The project is in UTF-8 (Java files are encoded in UTF-8) and project properties/settings (pom) are set to UTF-8.

What am I missing, how can I achieve this? I know there is no such thing as "String in UTF-8 format", since a String is just a sequence of UTF-16 code units. BUT how can I simply have the same "workable" output, the String with accents, as configured in the ISO-8859-1 encoded properties file, in my UTF-8 encoded code/project?

Martin
  • 137
  • 1
  • 13
  • Your reading code is almost certainly correct. The issue is probably that whatever you use to print your output doesn't support the accented characters or is configured incorrectly.
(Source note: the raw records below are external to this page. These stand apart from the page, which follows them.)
Relaxed structures: In2GaSb3

In In2GaSb3, one Ga atom in 8 (site 1 of 2) was replaced by B or Hg. All runs used one cell of 48 atoms, in which the atoms and the lattice relaxed.

In2GaSb3 (P3m1), relaxed in r2SCAN+SOC:
{"group": "P3m1", "cell": {"a": 4.524, "c": 22.423}, "sites": [["Ga", "1b", "1/3", "2/3", 0.3402], ["Ga", "1b", "1/3", "2/3", 0.6683], ["In", "1a", 0, 0, 0.1754], ["In", "1a", 0, 0, 0.5035], ["In", "1a", 0, 0, 0.8316], ["In", "1b", "1/3", "2/3", 0.0035], ["Sb", "1a", 0, 0, 0.049], ["Sb", "1a", 0, 0, 0.3767], ["Sb", "1a", 0, 0, 0.7048], ["Sb", "1b", "1/3", "2/3", 0.2209], ["Sb", "1b", "1/3", "2/3", 0.5491], ["Sb", "1b", "1/3", "2/3", 0.8772]]}

B substituting for Ga (site 1 of 2) in In2GaSb3 (P3m1), 1 in 8, relaxed in r2SCAN:
{"group": "P3m1", "cell": {"a": 9.0, "c": 22.321}, "sites": [["B", "1a", 0, 0, 0.6607], ["Ga", "1a", 0, 0, 0.33], ["Ga", "3d", 0.0029, 0.5014, 0.6598], ["Ga", "3d", 0.5004, 0.0008, 0.3342], ["In", "1a", 0, 0, 0.9979], ["In", "1b", "1/3", "2/3", 0.1689], ["In", "1b", "1/3", "2/3", 0.4963], ["In", "1b", "1/3", "2/3", 0.8246], ["In", "3d", 0.326, 0.163, 0.5002], ["In", "3d", 0.3267, 0.1634, 0.8213], ["In", "3d", 0.3358, 0.1679, 0.1684], ["In", "3d", 0.5009, 0.0019, 0.9945], ["Sb", "1a", 0, 0, 0.124], ["Sb", "1a", 0, 0, 0.4487], ["Sb", "1a", 0, 0, 0.7661], ["Sb", "1b", "1/3", "2/3", 0.2968], ["Sb", "1b", "1/3", "2/3", 0.6229], ["Sb", "1b", "1/3", "2/3", 0.9507], ["Sb", "3d", 0.0003, 0.5001, 0.779], ["Sb", "3d", 0.0005, 0.5002, 0.1214], ["Sb", "3d", 0.3027, 0.1513, 0.6276], ["Sb", "3d", 0.3296, 0.1648, 0.9484], ["Sb", "3d", 0.335, 0.1675, 0.2956], ["Sb", "3d", 0.5019, 0.0038, 0.4539]]}

B substituting for Ga (site 1 of 2) in In2GaSb3 (P3m1), 1 in 8, relaxed in PBEsol:
{"group": "P3m1", "cell": {"a": 8.955, "c": 22.176}, "sites": [["B", "1a", 0, 0, 0.6601], ["Ga", "1a", 0, 0, 0.3286], ["Ga", "3d", 0.0026, 0.5013, 0.6591], ["Ga", "3d", 0.5004, 0.0007, 0.3339], ["In", "1a", 0, 0, 0.9987], ["In", "1b", "1/3", "2/3", 0.1694], ["In", "1b", "1/3", "2/3", 0.4959], ["In", "1b", "1/3", "2/3", 0.8247], ["In", "3d", 0.3249, 0.1624, 0.5006], ["In", "3d", 0.3262, 0.1631, 0.8209], ["In", "3d", 0.3366, 0.1683, 0.1689], ["In", "3d", 0.5013, 0.0025, 0.9944], ["Sb", "1a", 0, 0, 0.1248], ["Sb", "1a", 0, 0, 0.4479], ["Sb", "1a", 0, 0, 0.7654], ["Sb", "1b", "1/3", "2/3", 0.2973], ["Sb", "1b", "1/3", "2/3", 0.6228], ["Sb", "1b", "1/3", "2/3", 0.9509], ["Sb", "3d", 0.0004, 0.5002, 0.7788], ["Sb", "3d", 0.0007, 0.5003, 0.1213], ["Sb", "3d", 0.3004, 0.1502, 0.6282], ["Sb", "3d", 0.3287, 0.1644, 0.9482], ["Sb", "3d", 0.3355, 0.1678, 0.2961], ["Sb", "3d", 0.5023, 0.0046, 0.4541]]}

B substituting for Ga (site 1 of 2) in In2GaSb3 (P3m1), 1 in 8, relaxed in r2SCAN+SOC:
{"group": "P3m1", "cell": {"a": 8.998, "c": 22.317}, "sites": [["B", "1a", 0, 0, 0.6606], ["Ga", "1a", 0, 0, 0.33], ["Ga", "3d", 0.0028, 0.5014, 0.6598], ["Ga", "3d", 0.5004, 0.0008, 0.3341], ["In", "1a", 0, 0, 0.9979], ["In", "1b", "1/3", "2/3", 0.1689], ["In", "1b", "1/3", "2/3", 0.4963], ["In", "1b", "1/3", "2/3", 0.8247], ["In", "3d", 0.3261, 0.163, 0.5002], ["In", "3d", 0.3266, 0.1633, 0.8213], ["In", "3d", 0.3358, 0.1679, 0.1685], ["In", "3d", 0.501, 0.0019, 0.9945], ["Sb", "1a", 0, 0, 0.1241], ["Sb", "1a", 0, 0, 0.4487], ["Sb", "1a", 0, 0, 0.7661], ["Sb", "1b", "1/3", "2/3", 0.2967], ["Sb", "1b", "1/3", "2/3", 0.623], ["Sb", "1b", "1/3", "2/3", 0.9507], ["Sb", "3d", 0.0003, 0.5001, 0.779], ["Sb", "3d", 0.0005, 0.5002, 0.1214], ["Sb", "3d", 0.3026, 0.1513, 0.6276], ["Sb", "3d", 0.3296, 0.1648, 0.9484], ["Sb", "3d", 0.335, 0.1675, 0.2956], ["Sb", "3d", 0.5019, 0.0037, 0.4539]]}

Hg substituting for Ga (site 1 of 2) in In2GaSb3 (P3m1), 1 in 8, relaxed in r2SCAN:
{"group": "P3m1", "cell": {"a": 9.064, "c": 22.458}, "sites": [["Ga", "1a", 0, 0, 0.333], ["Ga", "3d", 0.0004, 0.5002, 0.3308], ["Ga", "3d", 0.5022, 0.0043, 0.6587], ["Hg", "1a", 0, 0, 0.6591], ["In", "1a", 0, 0, 0.9958], ["In", "1b", "1/3", "2/3", 0.1686], ["In", "1b", "1/3", "2/3", 0.4972], ["In", "1b", "1/3", "2/3", 0.8233], ["In", "3d", 0.0016, 0.5008, 0.9975], ["In", "3d", 0.3322, 0.1661, 0.1687], ["In", "3d", 0.3335, 0.1667, 0.8262], ["In", "3d", 0.3373, 0.1686, 0.4961], ["Sb", "1a", 0, 0, 0.1222], ["Sb", "1a", 0, 0, 0.4521], ["Sb", "1a", 0, 0, 0.7831], ["Sb", "1b", "1/3", "2/3", 0.2949], ["Sb", "1b", "1/3", "2/3", 0.624], ["Sb", "1b", "1/3", "2/3", 0.9503], ["Sb", "3d", 0, 0.5, 0.1235], ["Sb", "3d", 0.0015, 0.5008, 0.4495], ["Sb", "3d", 0.3325, 0.1663, 0.2953], ["Sb", "3d", 0.3356, 0.1678, 0.9523], ["Sb", "3d", 0.3413, 0.1707, 0.6217], ["Sb", "3d", 0.5008, 0.0016, 0.7784]]}

Hg substituting for Ga (site 1 of 2) in In2GaSb3 (P3m1), 1 in 8, relaxed in PBEsol:
{"group": "P3m1", "cell": {"a": 9.013, "c": 22.344}, "sites": [["Ga", "1a", 0, 0, 0.3331], ["Ga", "3d", 0.0004, 0.5002, 0.3305], ["Ga", "3d", 0.5021, 0.0042, 0.6585], ["Hg", "1a", 0, 0, 0.6586], ["In", "1a", 0, 0, 0.9958], ["In", "1b", "1/3", "2/3", 0.1686], ["In", "1b", "1/3", "2/3", 0.4975], ["In", "1b", "1/3", "2/3", 0.8233], ["In", "3d", 0.0018, 0.5009, 0.9977], ["In", "3d", 0.3319, 0.166, 0.1688], ["In", "3d", 0.3333, 0.1666, 0.8263], ["In", "3d", 0.3376, 0.1688, 0.4962], ["Sb", "1a", 0, 0, 0.1221], ["Sb", "1a", 0, 0, 0.4524], ["Sb", "1a", 0, 0, 0.7824], ["Sb", "1b", "1/3", "2/3", 0.2948], ["Sb", "1b", "1/3", "2/3", 0.6242], ["Sb", "1b", "1/3", "2/3", 0.9503], ["Sb", "3d", 0.0018, 0.5009, 0.4494], ["Sb", "3d", 0.3324, 0.1662, 0.2954], ["Sb", "3d", 0.3358, 0.1679, 0.9523], ["Sb", "3d", 0.3404, 0.1702, 0.6217], ["Sb", "3d", 0.5001, 0.0001, 0.1236], ["Sb", "3d", 0.5009, 0.0018, 0.7784]]}

Hg substituting for Ga (site 1 of 2) in In2GaSb3 (P3m1), 1 in 8, relaxed in r2SCAN+SOC:
{"group": "P3m1", "cell": {"a": 9.057, "c": 22.484}, "sites": [["Ga", "1a", 0, 0, 0.3331], ["Ga", "3d", 0.0004, 0.5002, 0.331], ["Ga", "3d", 0.5022, 0.0045, 0.6585], ["Hg", "1a", 0, 0, 0.6586], ["In", "1a", 0, 0, 0.9959], ["In", "1b", "1/3", "2/3", 0.1688], ["In", "1b", "1/3", "2/3", 0.4974], ["In", "1b", "1/3", "2/3", 0.823], ["In", "3d", 0.0014, 0.5007, 0.9975], ["In", "3d", 0.3322, 0.1661, 0.1689], ["In", "3d", 0.3331, 0.1665, 0.8258], ["In", "3d", 0.3369, 0.1685, 0.4965], ["Sb", "1a", 0, 0, 0.1222], ["Sb", "1a", 0, 0, 0.4521], ["Sb", "1a", 0, 0, 0.7826], ["Sb", "1b", "1/3", "2/3", 0.2949], ["Sb", "1b", "1/3", "2/3", 0.624], ["Sb", "1b", "1/3", "2/3", 0.9502], ["Sb", "3d", 0.0014, 0.5007, 0.4496], ["Sb", "3d", 0.3326, 0.1663, 0.2954], ["Sb", "3d", 0.3354, 0.1677, 0.9521], ["Sb", "3d", 0.3405, 0.1702, 0.622], ["Sb", "3d", 0.5, 0, 0.1234], ["Sb", "3d", 0.5008, 0.0017, 0.7784]]}

Relaxed point defects in Sn3ZnO7 (P2/m)

Each is one defect in a periodic cell, named by the atoms that it adds and removes. Nearby atoms may have rearranged, and its site needn't be the most stable one. Unless it was free, the lattice is the bulk crystal's, which may come from another functional.

Sn in place of one O atom (O83Sn37Zn12, charge +2), loosely relaxed in r2SCAN:
132
Lattice="0 9.6563 0 -0.5514 0 10.7497 16.0288 0 0.4257" pbc="T T T"
Sn 0.002 3.223 0.01
Sn 0.001 6.434 0.014
O 4.573 1.458 0.536
O 4.587 8.187 0.547
O 4.574 4.827 0.586
O 1.934 0.001 0.693
O 1.794 3.22 0.942
Sn 5.826 3.234 0.961
O 1.791 6.44 0.956
Sn 5.826 6.42 0.961
Zn 2.723 4.83 1.149
O 9.38 0 1.174
Zn 2.705 1.633 1.231
O 9.426 3.214 1.174
O 9.431 6.438 1.175
Zn 2.719 8.023 1.198
Sn 5.994 9.649 1.15
O 7.051 4.826 1.494
O 15.461 1.595 1.607
O 7.033 1.659 1.598
O 15.445 4.827 1.627
O 7.047 7.989 1.589
O 15.457 8.062 1.607
Sn 8.971 1.621 2.405
Sn 8.922 4.825 2.385
Sn 8.976 8.033 2.405
O 5.067 3.257 2.907
O 5.078 6.392 2.911
O 5.117 9.651 3.068
O 13.501 0 3.19
O 13.528 3.244 3.225
O 13.531 6.412 3.227
O 10.75 1.612 3.293
O 10.713 4.827 3.273
O 10.753 8.042 3.293
O 2.718 1.553 3.415
O 2.695 4.834 3.422
O 2.736 8.114 3.431
O -0.042 -0.001 3.474
Sn 14.705 1.622 3.476
Sn 14.795 4.827 3.526
Sn 14.706 8.036 3.477
O 0.033 3.182 3.589
O 8.314 3.213 3.584
Zn 11.64 3.236 3.635
O 8.317 6.438 3.584
Zn 11.642 6.417 3.636
O 0.036 6.476 3.59
O 8.292 9.654 3.559
Zn 11.639 0 3.667
Sn 4.738 1.696 4.102
Sn 4.744 7.955 4.097
Sn 4.679 4.826 4.203
Sn 1.678 0.005 4.373
Sn 1.816 3.225 4.506
Sn 1.817 6.439 4.511
O 6.481 4.826 5.114
O 6.454 1.605 5.15
O 6.448 8.051 5.153
O 3.857 3.19 5.325
O 3.863 6.47 5.321
Sn 7.767 0 5.515
O 14.199 1.595 5.511
Sn 7.768 3.219 5.53
O 14.196 4.829 5.518
Sn 7.767 6.432 5.53
O 14.198 8.061 5.511
O 1.493 1.544 5.724
O 1.371 4.831 5.701
O 1.488 8.12 5.722
O 11.689 -0.001 5.811
O 11.684 3.215 5.808
O 11.685 6.438 5.808
O 9.008 1.595 5.952
O 9.01 4.825 5.974
O 9.005 8.057 5.951
Sn 13.698 0.001 6.697
Sn 13.68 3.216 6.672
Sn 13.68 6.441 6.674
Sn 3.939 9.638 6.847
Sn 10.818 1.604 6.904
Sn 10.818 4.827 6.917
Sn 10.817 8.049 6.904
O 7.046 3.175 7.437
O 7.046 6.476 7.438
O 6.926 9.654 7.412
Zn 3.815 3.223 7.519
Zn 3.82 6.426 7.534
O 15.556 0.001 7.594
O 15.477 3.211 7.591
O 15.477 6.452 7.594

How do you run your code? On what OS? – Joachim Sauer Sep 17 '19 at 15:03
  • I run it within Eclipse, on Windows, using TestNG (code runs in a test). Thanks – Martin Sep 17 '19 at 15:08
  • What happens if you just put the String `"some value with âccénted characters"` in your code (as a String literal) and print that: `System.out.println("some value with âccénted characters");`? – Joachim Sauer Sep 17 '19 at 15:10
  • It prints fine, I see the accented letters correctly: some value with âccénted characters – Martin Sep 17 '19 at 15:13
  • Then something else goes wrong with your setup. How do you verify that the config file is using ISO-8859-1? Note that *technically* .properties files in Java are specified to use ISO-8859-1, but some libraries (like Spring) use UTF-8 to read them instead (thus making them "not real" properties files), so some tools (like IDEs, build systems) might treat them as ISO-8859-1 and others as UTF-8. – Joachim Sauer Sep 17 '19 at 15:16
  • Сheck with a text editor that the accented characters are encoded as utf escape sequences. `config1 = some value with \u00E2cc\u00E9nted characters` – Vitaly Roslov Sep 17 '19 at 15:23
  • @Joachim Sauer I verified the encoding of the properties file using both Notepad++ (in the bottom right corner) and Eclipse (by doing Edit > Set Encoding ... - shows ISO-8859-1 as the current encoding). I do not use a specific library like Spring. As you said, it may be a problem with my setup. I have done similar setups in the past (and working actively on other projects) having similar code/architecture with configs having accented letters with no issue. I keep looking and I'll focus on the setup, not the code. Thanks for your help. – Martin Sep 17 '19 at 15:26

1 Answers1

1

After hours of searching, it turns out that my encoding issue is caused by resources filtering set to true in the project's POM:

    <resources>
        <resource>
            <directory>src/main/resources</directory>
            <filtering>true</filtering>
        </resource>
    </resources>

Setting this to false fixes the issue. I still need to find a way to make it work with filtering enabled so I'll try to figure it out. There are some clues in other questions/answers like Wrong encoding after activating resource filtering. Thanks.

Martin
  • 137
  • 1
  • 13